ACTIVITY: Narrow the data below down to the lines containing "includes".

DATA LISTING:
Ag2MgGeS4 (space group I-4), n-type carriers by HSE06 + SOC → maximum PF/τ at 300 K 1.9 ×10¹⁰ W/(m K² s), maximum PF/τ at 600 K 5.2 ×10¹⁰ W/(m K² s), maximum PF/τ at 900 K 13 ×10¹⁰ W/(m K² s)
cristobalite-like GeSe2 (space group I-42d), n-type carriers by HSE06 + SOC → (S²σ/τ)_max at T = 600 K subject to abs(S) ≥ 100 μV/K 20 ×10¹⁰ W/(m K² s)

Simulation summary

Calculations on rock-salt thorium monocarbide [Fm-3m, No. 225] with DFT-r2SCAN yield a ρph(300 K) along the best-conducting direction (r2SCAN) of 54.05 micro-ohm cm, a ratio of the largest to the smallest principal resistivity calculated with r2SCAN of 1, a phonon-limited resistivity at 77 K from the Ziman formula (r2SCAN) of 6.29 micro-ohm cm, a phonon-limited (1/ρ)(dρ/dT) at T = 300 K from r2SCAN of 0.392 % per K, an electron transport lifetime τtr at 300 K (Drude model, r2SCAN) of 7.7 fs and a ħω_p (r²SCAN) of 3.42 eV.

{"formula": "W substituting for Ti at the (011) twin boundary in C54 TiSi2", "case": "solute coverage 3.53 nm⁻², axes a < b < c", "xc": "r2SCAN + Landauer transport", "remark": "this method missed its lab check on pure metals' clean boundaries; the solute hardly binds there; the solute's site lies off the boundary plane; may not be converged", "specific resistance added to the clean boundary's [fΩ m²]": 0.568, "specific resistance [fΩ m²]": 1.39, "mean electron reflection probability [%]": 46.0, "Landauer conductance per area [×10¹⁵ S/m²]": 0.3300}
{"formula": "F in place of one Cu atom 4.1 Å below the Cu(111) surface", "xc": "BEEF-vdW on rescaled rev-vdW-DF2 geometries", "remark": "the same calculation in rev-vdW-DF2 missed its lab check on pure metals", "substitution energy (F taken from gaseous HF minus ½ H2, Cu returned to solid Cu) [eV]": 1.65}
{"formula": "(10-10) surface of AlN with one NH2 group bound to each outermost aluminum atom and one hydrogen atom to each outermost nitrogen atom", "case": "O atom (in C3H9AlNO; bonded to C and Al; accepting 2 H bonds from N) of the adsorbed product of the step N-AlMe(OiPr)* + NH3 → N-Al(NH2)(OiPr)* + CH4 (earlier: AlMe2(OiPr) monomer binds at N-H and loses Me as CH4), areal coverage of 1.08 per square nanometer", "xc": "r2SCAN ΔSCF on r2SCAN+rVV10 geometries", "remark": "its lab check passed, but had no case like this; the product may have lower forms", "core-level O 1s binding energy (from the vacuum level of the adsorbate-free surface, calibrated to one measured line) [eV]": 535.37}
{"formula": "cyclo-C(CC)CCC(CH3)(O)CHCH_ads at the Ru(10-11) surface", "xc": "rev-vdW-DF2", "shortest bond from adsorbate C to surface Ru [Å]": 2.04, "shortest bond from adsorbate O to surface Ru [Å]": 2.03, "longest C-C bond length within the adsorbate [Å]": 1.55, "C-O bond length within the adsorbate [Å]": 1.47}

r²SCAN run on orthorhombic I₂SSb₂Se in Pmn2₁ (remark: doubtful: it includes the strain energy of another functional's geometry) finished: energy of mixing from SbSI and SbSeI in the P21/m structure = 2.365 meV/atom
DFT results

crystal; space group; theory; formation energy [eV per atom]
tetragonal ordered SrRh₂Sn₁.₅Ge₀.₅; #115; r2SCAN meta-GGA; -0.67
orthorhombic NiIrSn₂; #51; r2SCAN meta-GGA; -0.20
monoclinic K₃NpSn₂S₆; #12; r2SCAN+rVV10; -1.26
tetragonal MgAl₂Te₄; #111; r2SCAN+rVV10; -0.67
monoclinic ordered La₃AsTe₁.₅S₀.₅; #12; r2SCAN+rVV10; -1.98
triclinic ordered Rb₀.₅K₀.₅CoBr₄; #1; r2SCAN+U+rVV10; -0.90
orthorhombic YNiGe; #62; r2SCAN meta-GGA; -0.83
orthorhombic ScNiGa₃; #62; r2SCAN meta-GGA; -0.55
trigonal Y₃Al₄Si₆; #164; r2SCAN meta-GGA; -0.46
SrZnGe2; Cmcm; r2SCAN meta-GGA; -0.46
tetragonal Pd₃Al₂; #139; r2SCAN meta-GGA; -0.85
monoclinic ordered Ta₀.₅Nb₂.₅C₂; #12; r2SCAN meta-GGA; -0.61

* * *

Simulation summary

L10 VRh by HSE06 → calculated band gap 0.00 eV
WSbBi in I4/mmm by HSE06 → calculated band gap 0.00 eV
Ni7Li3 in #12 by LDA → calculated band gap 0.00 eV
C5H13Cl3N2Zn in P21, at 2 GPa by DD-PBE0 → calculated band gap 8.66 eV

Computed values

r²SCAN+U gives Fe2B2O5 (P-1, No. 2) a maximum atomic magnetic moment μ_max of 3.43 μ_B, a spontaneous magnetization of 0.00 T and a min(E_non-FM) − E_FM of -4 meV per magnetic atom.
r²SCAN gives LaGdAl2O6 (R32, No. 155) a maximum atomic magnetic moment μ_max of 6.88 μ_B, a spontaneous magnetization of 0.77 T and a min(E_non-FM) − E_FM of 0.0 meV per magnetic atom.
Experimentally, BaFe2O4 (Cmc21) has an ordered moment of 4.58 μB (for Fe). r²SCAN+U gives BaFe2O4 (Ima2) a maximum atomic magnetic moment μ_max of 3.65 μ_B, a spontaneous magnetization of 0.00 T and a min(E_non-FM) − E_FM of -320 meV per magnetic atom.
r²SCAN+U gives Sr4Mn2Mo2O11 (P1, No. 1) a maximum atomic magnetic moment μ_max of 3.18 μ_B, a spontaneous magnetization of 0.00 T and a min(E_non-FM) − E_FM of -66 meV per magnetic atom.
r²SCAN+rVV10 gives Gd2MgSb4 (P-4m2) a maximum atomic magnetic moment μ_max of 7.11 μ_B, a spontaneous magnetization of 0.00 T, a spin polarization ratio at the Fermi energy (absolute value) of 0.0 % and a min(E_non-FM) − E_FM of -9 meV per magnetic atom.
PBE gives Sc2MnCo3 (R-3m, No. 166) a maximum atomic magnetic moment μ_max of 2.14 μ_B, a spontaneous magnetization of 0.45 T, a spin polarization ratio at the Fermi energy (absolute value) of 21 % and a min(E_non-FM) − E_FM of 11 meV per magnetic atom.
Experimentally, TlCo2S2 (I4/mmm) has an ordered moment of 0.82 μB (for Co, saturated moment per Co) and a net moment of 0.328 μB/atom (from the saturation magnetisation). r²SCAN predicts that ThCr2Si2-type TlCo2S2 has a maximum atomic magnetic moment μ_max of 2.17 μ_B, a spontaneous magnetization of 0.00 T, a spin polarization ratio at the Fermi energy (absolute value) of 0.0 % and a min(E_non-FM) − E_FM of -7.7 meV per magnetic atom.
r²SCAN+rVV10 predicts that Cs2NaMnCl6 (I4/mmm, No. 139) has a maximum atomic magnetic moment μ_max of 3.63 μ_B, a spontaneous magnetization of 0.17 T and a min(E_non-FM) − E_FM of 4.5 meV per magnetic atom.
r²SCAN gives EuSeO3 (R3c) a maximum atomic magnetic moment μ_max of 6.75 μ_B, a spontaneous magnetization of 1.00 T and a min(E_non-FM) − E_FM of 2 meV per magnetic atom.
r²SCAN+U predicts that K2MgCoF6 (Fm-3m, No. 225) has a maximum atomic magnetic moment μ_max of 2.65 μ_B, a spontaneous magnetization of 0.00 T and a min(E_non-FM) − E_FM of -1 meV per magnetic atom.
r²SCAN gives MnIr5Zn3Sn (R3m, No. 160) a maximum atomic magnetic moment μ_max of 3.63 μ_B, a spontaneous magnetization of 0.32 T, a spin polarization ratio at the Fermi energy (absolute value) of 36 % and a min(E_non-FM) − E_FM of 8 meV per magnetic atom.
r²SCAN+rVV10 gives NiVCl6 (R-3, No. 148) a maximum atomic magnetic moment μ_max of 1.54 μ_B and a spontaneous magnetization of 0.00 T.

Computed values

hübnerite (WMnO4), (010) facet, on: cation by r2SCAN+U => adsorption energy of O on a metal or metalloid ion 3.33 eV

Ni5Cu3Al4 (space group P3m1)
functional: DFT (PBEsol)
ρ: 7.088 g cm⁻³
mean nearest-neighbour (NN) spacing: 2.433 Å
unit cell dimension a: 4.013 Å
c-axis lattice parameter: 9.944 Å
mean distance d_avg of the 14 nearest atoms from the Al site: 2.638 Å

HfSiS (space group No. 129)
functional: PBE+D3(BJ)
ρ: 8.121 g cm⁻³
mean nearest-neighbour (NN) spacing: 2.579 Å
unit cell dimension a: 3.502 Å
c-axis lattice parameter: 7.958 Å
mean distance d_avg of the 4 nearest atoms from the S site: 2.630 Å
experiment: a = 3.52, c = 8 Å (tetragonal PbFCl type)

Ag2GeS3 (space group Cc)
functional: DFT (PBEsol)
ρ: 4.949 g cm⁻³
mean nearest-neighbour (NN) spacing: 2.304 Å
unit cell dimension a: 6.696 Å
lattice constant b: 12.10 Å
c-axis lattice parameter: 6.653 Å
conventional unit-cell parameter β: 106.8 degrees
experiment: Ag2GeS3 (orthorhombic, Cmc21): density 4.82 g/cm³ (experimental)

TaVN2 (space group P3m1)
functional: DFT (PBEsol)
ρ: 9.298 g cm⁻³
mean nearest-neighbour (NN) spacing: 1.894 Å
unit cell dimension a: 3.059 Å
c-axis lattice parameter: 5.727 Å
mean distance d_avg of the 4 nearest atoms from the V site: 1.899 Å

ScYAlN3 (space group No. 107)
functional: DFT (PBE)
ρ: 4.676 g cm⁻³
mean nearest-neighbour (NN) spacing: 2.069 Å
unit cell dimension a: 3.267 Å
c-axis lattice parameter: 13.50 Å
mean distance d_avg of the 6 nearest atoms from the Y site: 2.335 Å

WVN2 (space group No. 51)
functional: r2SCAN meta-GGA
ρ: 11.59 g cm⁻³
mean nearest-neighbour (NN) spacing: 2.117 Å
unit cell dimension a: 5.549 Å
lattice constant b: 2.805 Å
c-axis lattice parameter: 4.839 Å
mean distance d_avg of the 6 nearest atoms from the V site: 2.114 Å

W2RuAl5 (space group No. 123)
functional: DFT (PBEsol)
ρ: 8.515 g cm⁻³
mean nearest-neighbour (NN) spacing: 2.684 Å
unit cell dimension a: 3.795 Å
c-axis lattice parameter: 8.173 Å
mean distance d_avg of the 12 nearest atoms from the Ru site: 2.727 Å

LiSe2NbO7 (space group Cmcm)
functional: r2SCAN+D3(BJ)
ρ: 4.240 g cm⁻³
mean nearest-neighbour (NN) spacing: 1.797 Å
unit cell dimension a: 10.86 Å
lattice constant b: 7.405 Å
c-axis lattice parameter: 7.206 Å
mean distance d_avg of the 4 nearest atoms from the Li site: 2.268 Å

---

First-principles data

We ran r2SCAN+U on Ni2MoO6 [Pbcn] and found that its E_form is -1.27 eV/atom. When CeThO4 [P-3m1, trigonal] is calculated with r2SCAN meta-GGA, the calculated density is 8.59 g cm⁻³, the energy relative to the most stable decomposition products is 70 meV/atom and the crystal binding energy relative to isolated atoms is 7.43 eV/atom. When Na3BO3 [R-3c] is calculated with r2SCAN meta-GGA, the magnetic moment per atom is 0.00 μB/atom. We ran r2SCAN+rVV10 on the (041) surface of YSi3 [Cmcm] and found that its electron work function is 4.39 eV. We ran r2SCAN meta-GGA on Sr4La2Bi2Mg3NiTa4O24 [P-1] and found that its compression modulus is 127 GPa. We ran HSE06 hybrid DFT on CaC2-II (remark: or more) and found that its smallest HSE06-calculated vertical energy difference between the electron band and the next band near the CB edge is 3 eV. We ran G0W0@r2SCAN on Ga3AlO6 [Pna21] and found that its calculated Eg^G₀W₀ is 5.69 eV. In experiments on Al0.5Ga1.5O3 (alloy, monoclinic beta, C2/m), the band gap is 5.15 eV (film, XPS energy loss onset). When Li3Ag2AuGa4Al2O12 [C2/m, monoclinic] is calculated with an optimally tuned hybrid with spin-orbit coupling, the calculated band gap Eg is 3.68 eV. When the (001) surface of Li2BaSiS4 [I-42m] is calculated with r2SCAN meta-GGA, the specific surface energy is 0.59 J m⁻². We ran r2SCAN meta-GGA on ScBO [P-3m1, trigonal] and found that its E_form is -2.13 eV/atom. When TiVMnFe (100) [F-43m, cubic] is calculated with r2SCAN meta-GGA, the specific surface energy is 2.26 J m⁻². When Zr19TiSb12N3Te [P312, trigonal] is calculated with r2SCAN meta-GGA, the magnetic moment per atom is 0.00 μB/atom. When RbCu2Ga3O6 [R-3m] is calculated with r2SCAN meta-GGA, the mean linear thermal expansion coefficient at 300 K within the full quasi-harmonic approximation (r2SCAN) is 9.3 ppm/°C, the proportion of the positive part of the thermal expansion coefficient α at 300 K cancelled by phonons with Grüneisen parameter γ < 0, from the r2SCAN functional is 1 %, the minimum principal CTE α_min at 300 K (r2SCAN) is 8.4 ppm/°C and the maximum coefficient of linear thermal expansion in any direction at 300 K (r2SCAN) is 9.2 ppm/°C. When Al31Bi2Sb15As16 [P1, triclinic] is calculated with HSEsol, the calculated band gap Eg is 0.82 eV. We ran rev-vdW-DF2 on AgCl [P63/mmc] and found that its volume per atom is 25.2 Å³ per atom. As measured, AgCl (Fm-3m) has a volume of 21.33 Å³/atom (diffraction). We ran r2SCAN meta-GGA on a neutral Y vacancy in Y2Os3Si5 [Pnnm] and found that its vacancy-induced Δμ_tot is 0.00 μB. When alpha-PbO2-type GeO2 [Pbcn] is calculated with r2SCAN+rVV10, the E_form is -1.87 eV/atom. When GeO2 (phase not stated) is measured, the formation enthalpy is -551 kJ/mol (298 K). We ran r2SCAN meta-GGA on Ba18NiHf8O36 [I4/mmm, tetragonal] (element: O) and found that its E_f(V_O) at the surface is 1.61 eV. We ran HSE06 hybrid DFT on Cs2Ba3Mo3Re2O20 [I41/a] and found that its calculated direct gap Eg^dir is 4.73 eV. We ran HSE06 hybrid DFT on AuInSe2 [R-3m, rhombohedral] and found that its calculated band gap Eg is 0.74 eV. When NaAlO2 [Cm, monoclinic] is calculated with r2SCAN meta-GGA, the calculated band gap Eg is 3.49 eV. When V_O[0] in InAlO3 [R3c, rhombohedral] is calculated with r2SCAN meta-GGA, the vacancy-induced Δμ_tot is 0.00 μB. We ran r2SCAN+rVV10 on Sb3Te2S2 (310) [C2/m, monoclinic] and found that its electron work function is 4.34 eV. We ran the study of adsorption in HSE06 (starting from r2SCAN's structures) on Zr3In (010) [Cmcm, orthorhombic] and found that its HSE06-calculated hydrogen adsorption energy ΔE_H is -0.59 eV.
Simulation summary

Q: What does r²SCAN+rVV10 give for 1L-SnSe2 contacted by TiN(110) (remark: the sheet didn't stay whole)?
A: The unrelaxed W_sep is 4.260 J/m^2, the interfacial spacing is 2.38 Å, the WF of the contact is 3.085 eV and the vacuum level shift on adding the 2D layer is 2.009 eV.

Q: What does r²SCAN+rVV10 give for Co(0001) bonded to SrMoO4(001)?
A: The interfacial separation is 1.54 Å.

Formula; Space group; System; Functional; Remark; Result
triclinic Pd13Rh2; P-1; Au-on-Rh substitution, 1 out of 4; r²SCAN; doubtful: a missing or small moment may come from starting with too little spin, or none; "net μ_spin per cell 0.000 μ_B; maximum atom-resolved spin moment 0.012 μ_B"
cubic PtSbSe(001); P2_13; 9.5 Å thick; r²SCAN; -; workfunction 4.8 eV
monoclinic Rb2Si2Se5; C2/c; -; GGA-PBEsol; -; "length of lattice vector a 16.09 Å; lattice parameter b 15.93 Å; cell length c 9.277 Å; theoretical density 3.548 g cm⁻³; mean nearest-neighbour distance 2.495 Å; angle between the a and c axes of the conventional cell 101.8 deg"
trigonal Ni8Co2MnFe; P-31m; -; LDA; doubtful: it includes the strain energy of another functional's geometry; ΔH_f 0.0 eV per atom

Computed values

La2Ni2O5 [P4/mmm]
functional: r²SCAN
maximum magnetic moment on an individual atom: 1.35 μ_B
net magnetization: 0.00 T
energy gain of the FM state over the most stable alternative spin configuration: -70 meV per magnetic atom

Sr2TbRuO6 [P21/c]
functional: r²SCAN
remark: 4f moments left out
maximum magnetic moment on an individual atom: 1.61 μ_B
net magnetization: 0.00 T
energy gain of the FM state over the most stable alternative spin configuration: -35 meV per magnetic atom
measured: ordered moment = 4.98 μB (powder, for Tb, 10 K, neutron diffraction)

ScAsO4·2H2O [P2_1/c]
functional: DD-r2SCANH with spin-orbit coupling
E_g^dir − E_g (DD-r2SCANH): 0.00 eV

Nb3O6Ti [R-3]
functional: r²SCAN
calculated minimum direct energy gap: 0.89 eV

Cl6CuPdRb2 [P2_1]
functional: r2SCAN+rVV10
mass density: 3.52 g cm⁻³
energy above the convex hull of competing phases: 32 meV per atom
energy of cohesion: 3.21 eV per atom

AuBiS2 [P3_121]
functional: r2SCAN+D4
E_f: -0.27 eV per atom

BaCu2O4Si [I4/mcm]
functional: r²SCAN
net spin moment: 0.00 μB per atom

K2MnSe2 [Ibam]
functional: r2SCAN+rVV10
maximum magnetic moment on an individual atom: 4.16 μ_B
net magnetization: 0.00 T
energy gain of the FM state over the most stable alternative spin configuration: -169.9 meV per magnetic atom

EXERCISE ANSWER:
r²SCAN run on orthorhombic I₂SSb₂Se in Pmn2₁ (remark: doubtful: it includes the strain energy of another functional's geometry) finished: energy of mixing from SbSI and SbSeI in the P21/m structure = 2.365 meV/atom
trigonal Ni8Co2MnFe; P-31m; -; LDA; doubtful: it includes the strain energy of another functional's geometry; ΔH_f 0.0 eV per atom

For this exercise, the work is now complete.